◆ What to produce: Copy the full listing exactly.

◆ Data for analysis:
When sphalerite-type CdSe ((001) plane strained biaxially by +0.5%) is calculated with bond-order (force field), the average volume per atom is 27.7 Å³ per atom. In the lab, unstrained CdSe (P63mc) shows a volume of 28.05 Å³/atom (diffraction). We ran GFN1-xTB (tight binding) on SiGe (Imm2) and found that its average volume per atom is 24.3 Å³ per atom. We ran LDA on TaPd₂ (Immm, no. 71) and found that its average volume per atom is 14.9 Å³ per atom. Experiment gives TaPd2 (Immm) a volume of 15.36 Å³/atom (diffraction). We ran PBEsol on RuRh (P3̄m1, no. 164) and found that its average volume per atom is 13.4 Å³ per atom. When BeZnS₂ (P3m1, no. 156) is calculated with SevenNet-0 (machine-learned potential), the average volume per atom is 17.4 Å³ per atom. We ran PET-OMAD-S+D3(BJ) (machine-learned potential) on GaAlSb2 (P-4m2) and found that its average volume per atom is 27.9 Å³ per atom. We ran PBE on B2 MgLa and found that its average volume per atom is 31.1 Å³ per atom. In the lab, it shows a volume of 31.05 Å³/atom (diffraction). We ran PBE on W₂CSi (P6̄m2, no. 187) and found that its average volume per atom is 12.7 Å³ per atom. When Cd₂HgSeTe₂ (I4̄m2, no. 119) is calculated with Stillinger-Weber (force field), the average volume per atom is 31.7 Å³ per atom. We ran MACE-MPA-0 (machine-learned potential) on B2 CaCd (Pm-3m) and found that its average volume per atom is 28.6 Å³ per atom. When hcp Ca (P6₃/mmc, no. 194) (relaxed from hcp) is calculated with MEAM (force field), the average volume per atom is 43.5 Å³ per atom. Experiment gives Ca (Fm-3m) a volume of 43.63 Å³/atom (299 K, diffraction). We ran rev-vdW-DF2 on MgLu (R-3m) and found that its average volume per atom is 25.3 Å³ per atom. In the lab, MgLu (Pm-3m) shows a volume of 25.33 Å³/atom (diffraction). When Pt₂Al₃ (P3̄m1, no. 164) (+0.5% uniaxial deformation along [0001]) is calculated with PBE, the average volume per atom is 16.5 Å³ per atom. We ran PET-OMAD-S (machine-learned potential) on Ti3NbC4 (Pm-3m) and found that its average volume per atom is 10.2 Å³ per atom. When α-TiAu is calculated with PET-OMAD-S (machine-learned potential), the average volume per atom is 16.4 Å³ per atom. Measurements on TiAu (Pm-3m) find a volume of 17.23 Å³/atom (diffraction). When B2 NiAl (Pm3̄m, no. 221) is calculated with PET-MAD-S 1.6 (machine-learned potential), the average volume per atom is 11.7 Å³ per atom. As measured, NiAl (Pm-3m) has a volume of 11.96 Å³/atom (diffraction). When InGa₂AlP₄ (P4̄m2, no. 115) is calculated with PBE+D3, the average volume per atom is 22.0 Å³ per atom. We ran r²SCAN on RuB2-type OsB₂ ((010) plane strained biaxially by +1.2%) and found that its average volume per atom is 9.3 Å³ per atom. As measured, unstrained OsB2 (Pmmn) has a volume of 9.18 Å³/atom (diffraction). We ran MACE-MPA-0+D3(BJ) (machine-learned potential) on KO₃Cl phase II and found that its average volume per atom is 17.5 Å³ per atom. In experiments on KO3Cl (P21/m), the volume is 17.05 Å³/atom (diffraction). We ran RPBE on KI (Fm-3m) (at 1 GPa) and found that its average volume per atom is 46.2 Å³ per atom. Experiment gives KI (Fm-3m) at ambient pressure a volume of 43.78 Å³/atom (diffraction). We ran PET-OMAD-S (machine-learned potential) on NaZnSb (P4/nmm) (+2% biaxial strain in the (001) plane) and found that its average volume per atom is 24.4 Å³ per atom. Measurements on unstrained NaZnSb (P4/nmm) find a volume of 24.61 Å³/atom (diffraction). We ran PET-MAD-S 1.6 (machine-learned potential) on WIr₂Cu (P4/mmm, no. 123) and found that its average volume per atom is 14.0 Å³ per atom. We ran r²SCAN on Ti₂CSn MAX phase (P6₃/mmc, no. 194) (-1% uniaxial deformation along [0001]) and found that its average volume per atom is 14.8 Å³ per atom. We ran PBEsol on body-centered cubic Ag and found that its average volume per atom is 16.8 Å³ per atom. In the lab, Ag (Fm-3m) shows a volume of 16.87 Å³/atom (diffraction).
AuCuBa₂ (P6₃/mmc) / DFT (PBEsol) / density of states within about 0.4 eV of the Fermi level 0.762 states/eV per atom / shear modulus (Hill average) 8.36 GPa / Young's modulus (Hill average) 21.95 GPa / elastic constant C11 47.82 GPa / elastic constant C12 21.55 GPa / elastic constant C13 9.23 GPa
PtW (Pmma) / HISS / density of states within about 0.4 eV of the Fermi level 0.341 states/eV per atom / shear modulus (Hill average) 187.7 GPa / Young's modulus (Hill average) 477.7 GPa / highest zone-centre vibration of the computed cell 200.9 cm⁻¹ / Poisson's ratio (Hill average) 0.272 / longitudinal speed of sound in a polycrystal 5.341 km/s
PdSc (Pm3̄m) / DFT-LDA / density of states within about 0.4 eV of the Fermi level 0.714 states/eV per atom
Pd₂CaGeAs (Fmm2) / rVV10 / density of states within about 0.4 eV of the Fermi level 0.481 states/eV per atom
Pd₄In₃Ca (Im3̄m) / mBEEF / density of states within about 0.4 eV of the Fermi level 0.404 states/eV per atom
MoSi5Sn6 (P3m1) / WC / density of states within about 0.4 eV of the Fermi level 0.264 states/eV per atom / spin polarisation near the Fermi level 17.07 % / largest spin moment on one atom 1.706 μB
Sn₄Re (I4/mmm) / LDA+SOC / density of states within about 0.4 eV of the Fermi level 0.494 states/eV per atom
InAg₈Au₂Sb (C2/m), at 10 GPa / DFT (PBEsol) (remark: doubtful) / density of states within about 0.4 eV of the Fermi level 0.231 states/eV per atom
Ti₂MgO₄ (Cmcm) / DFT (PBEsol) / density of states within about 0.4 eV of the Fermi level 0.397 states/eV per atom / highest zone-centre vibration of the computed cell 640.3 cm⁻¹
AlRh₃ (P4/mbm), on the lattice of Pd3Al / WC / density of states within about 0.4 eV of the Fermi level 0.982 states/eV per atom
CuSrAs (P6̄m2) / HSE06 hybrid DFT / density of states within about 0.4 eV of the Fermi level 0.095 states/eV per atom
AlIr₂Sr₂Si (P4mm) / LAK / density of states within about 0.4 eV of the Fermi level 0.447 states/eV per atom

IrCu₅ in #12 was studied in SevenNet-0 (machine-learned potential), where its atomic volume equals 12.4 Å³ per atom.
SiMo in #221 was studied in PBE, where its atomic volume equals 14.1 Å³ per atom.
zinc blende copper monochloride (+1.5% (110) biaxial strain) was studied in PBEsol, where its atomic volume equals 19.0 Å³ per atom. When unstrained CuCl (F-43m) is measured, the volume is 19.90 Å³/atom (diffraction).
Within PBEsol, BaCaBi in I4/mmm is found to have an atomic volume of 36.1 Å³ per atom.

◆ Result of the task:
When sphalerite-type CdSe ((001) plane strained biaxially by +0.5%) is calculated with bond-order (force field), the average volume per atom is 27.7 Å³ per atom. In the lab, unstrained CdSe (P63mc) shows a volume of 28.05 Å³/atom (diffraction). We ran GFN1-xTB (tight binding) on SiGe (Imm2) and found that its average volume per atom is 24.3 Å³ per atom. We ran LDA on TaPd₂ (Immm, no. 71) and found that its average volume per atom is 14.9 Å³ per atom. Experiment gives TaPd2 (Immm) a volume of 15.36 Å³/atom (diffraction). We ran PBEsol on RuRh (P3̄m1, no. 164) and found that its average volume per atom is 13.4 Å³ per atom. When BeZnS₂ (P3m1, no. 156) is calculated with SevenNet-0 (machine-learned potential), the average volume per atom is 17.4 Å³ per atom. We ran PET-OMAD-S+D3(BJ) (machine-learned potential) on GaAlSb2 (P-4m2) and found that its average volume per atom is 27.9 Å³ per atom. We ran PBE on B2 MgLa and found that its average volume per atom is 31.1 Å³ per atom. In the lab, it shows a volume of 31.05 Å³/atom (diffraction). We ran PBE on W₂CSi (P6̄m2, no. 187) and found that its average volume per atom is 12.7 Å³ per atom. When Cd₂HgSeTe₂ (I4̄m2, no. 119) is calculated with Stillinger-Weber (force field), the average volume per atom is 31.7 Å³ per atom. We ran MACE-MPA-0 (machine-learned potential) on B2 CaCd (Pm-3m) and found that its average volume per atom is 28.6 Å³ per atom. When hcp Ca (P6₃/mmc, no. 194) (relaxed from hcp) is calculated with MEAM (force field), the average volume per atom is 43.5 Å³ per atom. Experiment gives Ca (Fm-3m) a volume of 43.63 Å³/atom (299 K, diffraction). We ran rev-vdW-DF2 on MgLu (R-3m) and found that its average volume per atom is 25.3 Å³ per atom. In the lab, MgLu (Pm-3m) shows a volume of 25.33 Å³/atom (diffraction). When Pt₂Al₃ (P3̄m1, no. 164) (+0.5% uniaxial deformation along [0001]) is calculated with PBE, the average volume per atom is 16.5 Å³ per atom. We ran PET-OMAD-S (machine-learned potential) on Ti3NbC4 (Pm-3m) and found that its average volume per atom is 10.2 Å³ per atom. When α-TiAu is calculated with PET-OMAD-S (machine-learned potential), the average volume per atom is 16.4 Å³ per atom. Measurements on TiAu (Pm-3m) find a volume of 17.23 Å³/atom (diffraction). When B2 NiAl (Pm3̄m, no. 221) is calculated with PET-MAD-S 1.6 (machine-learned potential), the average volume per atom is 11.7 Å³ per atom. As measured, NiAl (Pm-3m) has a volume of 11.96 Å³/atom (diffraction). When InGa₂AlP₄ (P4̄m2, no. 115) is calculated with PBE+D3, the average volume per atom is 22.0 Å³ per atom. We ran r²SCAN on RuB2-type OsB₂ ((010) plane strained biaxially by +1.2%) and found that its average volume per atom is 9.3 Å³ per atom. As measured, unstrained OsB2 (Pmmn) has a volume of 9.18 Å³/atom (diffraction). We ran MACE-MPA-0+D3(BJ) (machine-learned potential) on KO₃Cl phase II and found that its average volume per atom is 17.5 Å³ per atom. In experiments on KO3Cl (P21/m), the volume is 17.05 Å³/atom (diffraction). We ran RPBE on KI (Fm-3m) (at 1 GPa) and found that its average volume per atom is 46.2 Å³ per atom. Experiment gives KI (Fm-3m) at ambient pressure a volume of 43.78 Å³/atom (diffraction). We ran PET-OMAD-S (machine-learned potential) on NaZnSb (P4/nmm) (+2% biaxial strain in the (001) plane) and found that its average volume per atom is 24.4 Å³ per atom. Measurements on unstrained NaZnSb (P4/nmm) find a volume of 24.61 Å³/atom (diffraction). We ran PET-MAD-S 1.6 (machine-learned potential) on WIr₂Cu (P4/mmm, no. 123) and found that its average volume per atom is 14.0 Å³ per atom. We ran r²SCAN on Ti₂CSn MAX phase (P6₃/mmc, no. 194) (-1% uniaxial deformation along [0001]) and found that its average volume per atom is 14.8 Å³ per atom. We ran PBEsol on body-centered cubic Ag and found that its average volume per atom is 16.8 Å³ per atom. In the lab, Ag (Fm-3m) shows a volume of 16.87 Å³/atom (diffraction).
AuCuBa₂ (P6₃/mmc) / DFT (PBEsol) / density of states within about 0.4 eV of the Fermi level 0.762 states/eV per atom / shear modulus (Hill average) 8.36 GPa / Young's modulus (Hill average) 21.95 GPa / elastic constant C11 47.82 GPa / elastic constant C12 21.55 GPa / elastic constant C13 9.23 GPa
PtW (Pmma) / HISS / density of states within about 0.4 eV of the Fermi level 0.341 states/eV per atom / shear modulus (Hill average) 187.7 GPa / Young's modulus (Hill average) 477.7 GPa / highest zone-centre vibration of the computed cell 200.9 cm⁻¹ / Poisson's ratio (Hill average) 0.272 / longitudinal speed of sound in a polycrystal 5.341 km/s
PdSc (Pm3̄m) / DFT-LDA / density of states within about 0.4 eV of the Fermi level 0.714 states/eV per atom
Pd₂CaGeAs (Fmm2) / rVV10 / density of states within about 0.4 eV of the Fermi level 0.481 states/eV per atom
Pd₄In₃Ca (Im3̄m) / mBEEF / density of states within about 0.4 eV of the Fermi level 0.404 states/eV per atom
MoSi5Sn6 (P3m1) / WC / density of states within about 0.4 eV of the Fermi level 0.264 states/eV per atom / spin polarisation near the Fermi level 17.07 % / largest spin moment on one atom 1.706 μB
Sn₄Re (I4/mmm) / LDA+SOC / density of states within about 0.4 eV of the Fermi level 0.494 states/eV per atom
InAg₈Au₂Sb (C2/m), at 10 GPa / DFT (PBEsol) (remark: doubtful) / density of states within about 0.4 eV of the Fermi level 0.231 states/eV per atom
Ti₂MgO₄ (Cmcm) / DFT (PBEsol) / density of states within about 0.4 eV of the Fermi level 0.397 states/eV per atom / highest zone-centre vibration of the computed cell 640.3 cm⁻¹
AlRh₃ (P4/mbm), on the lattice of Pd3Al / WC / density of states within about 0.4 eV of the Fermi level 0.982 states/eV per atom
CuSrAs (P6̄m2) / HSE06 hybrid DFT / density of states within about 0.4 eV of the Fermi level 0.095 states/eV per atom
AlIr₂Sr₂Si (P4mm) / LAK / density of states within about 0.4 eV of the Fermi level 0.447 states/eV per atom

IrCu₅ in #12 was studied in SevenNet-0 (machine-learned potential), where its atomic volume equals 12.4 Å³ per atom.
SiMo in #221 was studied in PBE, where its atomic volume equals 14.1 Å³ per atom.
zinc blende copper monochloride (+1.5% (110) biaxial strain) was studied in PBEsol, where its atomic volume equals 19.0 Å³ per atom. When unstrained CuCl (F-43m) is measured, the volume is 19.90 Å³/atom (diffraction).
Within PBEsol, BaCaBi in I4/mmm is found to have an atomic volume of 36.1 Å³ per atom.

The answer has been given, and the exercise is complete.